Here’s an odd thing: in 1996, Microsoft hired Alexey Pajitnov, the creator of Tetris.
One of the games he designed at Microsoft was Pandora’s Box, a visual puzzle game in which you travel the globe, searching for trickster gods who are mixing up the world. It’s quite an ambitious puzzle game and a huge stretch for Alexey Pajitnov, who previously had been making games like Hatris, which is like Tetris except you stack hats.
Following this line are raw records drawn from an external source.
First-principles data

1. Ga7Te10 (space group R32), neutral vacancy on the tellurium sublattice (site 1 of 5), 34-atom cell, Ga-rich: PET-OMat-S (machine-learned potential) E_f 1.95 eV
2. BaCoO3 (space group R-3m), neutral oxygen interstitial, 30-atom cell: r²SCAN spin polarization near the Fermi level -89.29 %, total spin moment ms of the cell 6 Bohr magnetons, largest local spin magnetic moment μ_spin 0.807 Bohr magnetons
3. Ga2Al3As3Sb2 (space group Imm2), (100) surface, 8.3 Å film: GGA-PBEsol surface energy σ 0.66 J m⁻²
4. CoPdNi4 (space group P3m1): EAM (force field) (remark: without LO-TO splitting) highest-frequency Γ mode without LO–TO splitting 306 cm^-1
5. CdHg2Se3 (space group Cc): LDA (remark: doubtful: it includes the strain energy of another functional's geometry) E_f -0.30 eV/atom
6. Mn2CuAs2O8 (space group P-1), (001) surface, 18.5 Å film: r²SCAN CBM depth below vacuum 5.67 eV
7. SnSb3 (space group R-3m), (0001) slab, 11.0 Å film: r2SCAN-L (remark: doubtful) density of electronic states g(E) within roughly 0.2 eV on either side of the Fermi level 0.354 states/eV per atom
8. Y3PtGa3Sn2 (space group P-62m), (10-10) surface, 12.5 Å film: r²SCAN work function 3.46 eV
9. ThNF (space group R-3m), (10-10) slab, 4.6 Å film: GGA-PBEsol surface energy σ 1.57 J m⁻²
10. SrRhGa3 (space group I4mm), (100) surface, 6.5 Å film: PET-MAD-S 1.6 (machine-learned potential) surface energy σ 0.95 J m⁻²
11. KInO2 (space group P6_3/mmc), (11-20) slab, 8.3 Å film: HSE06 calculated band gap 3.13 eV
12. Pd4AgO8 (space group C2/m), oxygen-site fluorine (site 2 of 3), 1 in 16: r²SCAN cell parameter a 10.87 Å, lattice parameter b 6.057 Å, lattice parameter c 5.908 Å, average distance from the dopant site to its 3 nearest neighbors 2.259 Å, relative change in volume per atom 2.001 %
13. CaTi2O4 (space group Cmcm), calcium-site antimony, 1 in 6: MS-B86bl density of electronic states g(E) within roughly 0.4 eV on either side of the Fermi level 0.411 states/eV per atom
14. Sc5CoGa4 (space group P4/mmm): PBEsol+DMFT largest long-lived d-shell local moment in the paramagnetic state 0.507 Bohr magnetons, largest instantaneous d-shell moment m_inst 1.521 Bohr magnetons, mass enhancement factor 1.341
15. SrCaNiZn (space group R3m): GGA-PBEsol lowest optical-branch frequency at the BZ center (negative for an imaginary mode) 84.16 cm^-1
16. CdSnGePAs (space group P1), S substituting for As, 1 in 7: r²SCAN cell parameter a 3.855 Å, lattice parameter b 5.138 Å, lattice parameter c 6.612 Å, average distance from the dopant site to its 4 nearest neighbors 2.638 Å, relative change in volume per atom -0.152 %
17. MgScGa (space group P-62m): r2SCAN+D3(BJ)-ATM E_f -0.50 eV/atom
18. SrMg3SnN4 (space group Cm): PBEsol+D3(BJ) calculated widest band gap in the vicinity of the Fermi level 0.954 eV, calculated HOMO-LUMO energy gap ΔEHL 0.954 eV
19. A15 Nb3Sn (space group Pm-3n), Cd substituting for Nb, 1 in 24: GGA-PBEsol density of electronic states g(E) within roughly 0.4 eV on either side of the Fermi level 0.939 states/eV per atom
20. CaTi2O4-type Fe3O4, oxygen-site carbon (site 2 of 3), 1 in 24: r²SCAN density of electronic states g(E) within roughly 0.4 eV on either side of the Fermi level 0.301 states/eV per atom, spin polarization near the Fermi level 0.96 %, total spin moment ms of the cell 1.753 Bohr magnetons, largest local spin magnetic moment μ_spin 3.937 Bohr magnetons
21. Fe3B2 (space group P4/mbm), (101) surface, 7.5 Å film: LDA work function 4.65 eV
22. HfCrP (space group P-62m): GGA-PBEsol cell parameter a 6.556 Å, lattice parameter c 3.351 Å, ρ_calc 10.44 g/cm^3, average nearest-neighbor distance ⟨dNN⟩ 2.464 Å, shortest interatomic distance 2.335 Å
23. Os3O6BrCl5 (space group Fmm2): MACE-MPA-0 (machine-learned potential) (remark: doubtful: it includes the strain energy of another functional's geometry) enthalpy of mixing ΔH_mix from the I4/mmm end members OsO2Cl2 and OsO2Br2 -0.748 meV per atom
24. CsTlZn2Sb2 (space group P-3m1): HSE06 calculated smallest valence-to-conduction band gap at the same k-point 1.034 eV
25. SrLaNiO4 (space group I4mm), (100) surface, 5.7 Å film: GGA-PBEsol (remark: doubtful) surface energy σ 1.30 J m⁻²
26. TiNbMo (space group P3m1), (11-20) surface, 11.2 Å film: HSE06 work function 4.57 eV
27. Co2Pt3Ni (space group P-3), neutral vacancy on the nickel sublattice, 36-atom cell: r²SCAN density of electronic states g(E) within roughly 0.4 eV on either side of the Fermi level 0.905 states/eV per atom, spin polarization near the Fermi level -55.76 %, total spin moment ms of the cell 33.87 Bohr magnetons, largest local spin magnetic moment μ_spin 2.152 Bohr magnetons
28. andalusite (Al2SiO5), aluminum-site mercury (5-fold site), 1 in 8: GGA-PBEsol energy of substitution 9.29 eV
29. Ti4CO (space group I4_1md), (1 1 0) slab, 9.9 Å film: r²SCAN work function 3.38 eV
30. tetragonal Pt3Al (space group P4/mbm), aluminum-site silver, 1 in 8: r²SCAN (remark: doubtful) energy of substitution 3.43 eV
31. WB2 (space group R-3m), Ti substituting for W, 25% Ti: HSE06 density of electronic states g(E) within roughly 0.4 eV on either side of the Fermi level 0.209 states/eV per atom
32. W2Mo3AlN6 (space group P3m1), neutral vacancy on the tungsten sublattice (site 2 of 2), 48-atom cell: r²SCAN average outward relaxation of the first-neighbor shell around the defect -0.059 Å, displacement d_max of the most displaced host atom 0.255 Å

Look it up, it’s weird.
And more than just being a well-made puzzle game, it also seems to be a deliberate showcase for Windows 95. It’s a lot of things, and it can feel almost overwhelmed with wonder by all the possibilities.
Pandora’s Box (read on The Obscuritory)
The pictures in Pandora’s Box get stretched, rotated, distorted, split up, put back together, and spun around in 3D, which were only possible now with Windows 95. That’s not to say this game is a tech demo – it was released well into the lifespan of Windows 95, after the novelty would have faded – but it certainly feels like an attempt to design a game around what the developers could do now.
Even when they’re uneven, the puzzles are surprising, often thought-provoking, occasionally delightful, each clever in a different way, and the game benefits from their restless variety. There are so many different approaches to what chaos looks like and how to restore order from it.